By Ikechukwu Okaforadi
The All Progressives Grand Alliance (APGA) has advised the federal government to impose fiscal measures that will impact negatively on the South African business interests in Nigeria a way to send strong signal to the country against the xenophobic attacks on Nigerians, which the party lamented has become recurrent.
Speaking to Peoples Daily, the National Director of Publicity for the party, Ifanacho Oguejiofor, said the diplomatic steps taken so far by the federal government is commendable, but noted that there is need to go further to force the country to feel that there is a retaliation.
APGA while describing the attacks as a sad development considering that Nigeria assisted South Africa in fighting apartheid regime by the white minority in the country, said this will make the South African government sit up and protect Nigerians resident in the country.

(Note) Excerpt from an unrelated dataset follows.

Computed values

Pt4Se5Te3 (space group P3m1) (+3% uniaxial strain along [1-100]) was studied in PBE+D3(BJ), where its density of states within about 0.4 eV of the Fermi energy equals 0.329 states/eV per atom, its strain energy E_s equals 7.309 meV atom⁻¹ and its uniaxial stress σ (positive in tension) equals 3.776 GPa. Within PET-OMat-S+D3(BJ) (machine-learned potential), LiAlI4 (space group Pban) is found to have a ΔE relative to the P-4m2 configuration of -253.9 meV atom⁻¹. A 2D sheet of VSe2 (uniaxial strain of +1% parallel to the shortest primitive vector, no Poisson relaxation) was studied in optB88-vdW (remark: not the ground state), where its E_vac − E_F equals 5.23 eV. fluorite MgF2 (under uniaxial strain of -1% in the [110] direction) was studied in GW (G₀W₀@PBE), where its calculated energy band gap equals 10.07 eV. In experiments on unstrained MgF2 (P42/mnm), the optical gap is 11.8 eV (single crystal). Within PBE, Na2TaNbO6 (space group R3) (+0.5% uniaxial strain along [0001]) is found to have an average transverse strain of -0.117 %. Within GW (G₀W₀@LDA), B1 CaS (external pressure of 2 GPa) is found to have a calculated energy band gap of 4.13 eV. When CaS (Fm-3m) at ambient pressure is measured, the band gap is 4.41 eV. Within HSEsol, HfSiO4 (space group Cmmm) is found to have a calculated energy band gap of 3.39 eV. Experiment gives HfSiO4 (amorphous) a band gap of 6.0 eV. Ga2InSc2N5 (space group R-3m) (under biaxial strain of +2.25% in the (0001) plane) was studied in LDA, where its strain energy E_s equals 15.43 meV atom⁻¹ and its avg. in-plane stress (+ = tension) equals 10.52 GPa.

According to Oguejiofor, APGA condemns the attack as very reprehensible as it does not reflect the brotherhood of Africans, which he said share common culture and interest. He advocated that the federal government should deviate from African diplomacy to citizen diplomacy, by putting the citizens ahead of Africa’s interests.
Speaking further, the APGA publicists said the Nigerian government should fight xenophobia by first creating jobs for the citizens to discourage them from traveling abroad to seek greener pastures, just as he lamented the high level of insecurity in the country, resulting in kidnapping and banditry, all these he said scare people away from the country.

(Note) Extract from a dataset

Simulation summary

1. vacant oxygen site to which H and F have been added near the boundary between an amorphous SiO2 film and the underlying amorphous InGaZnO4 (model #2), 6.6 Å from interface 1 on the amorphous InGaZnO4 side: TASK (remark: one site in one model; shallow levels aren't counted) equilibrium trap charge state with E_F at E_v of a-InGaZnO4 2 e, thermodynamically stable charge state for E_F at the a-InGaZnO4 CBM 0.00 e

First-principles data

WTeS on MoSi2N4 | HSE06 with r²SCAN's spin-orbit shift | calculated energy gap of MoSi2N4 2.396 eV | calculated energy gap of WTeS 1.649 eV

At this juncture, he called on Nigerians who have genuine businesses in the country and those who are legal residents in South Africa to remain calm and go about their lawful business by avoiding criminal ventures, but called on those who are illegal migrants to return home.
According to him, the world is a global village where people are free to legally reside anywhere, wondering how those doing legitimate businesses should abandon their businesses for the South Africans and return home. He further urged the government of South Africa to put policies on ground to bridge the gap between the poor and the rich in their country.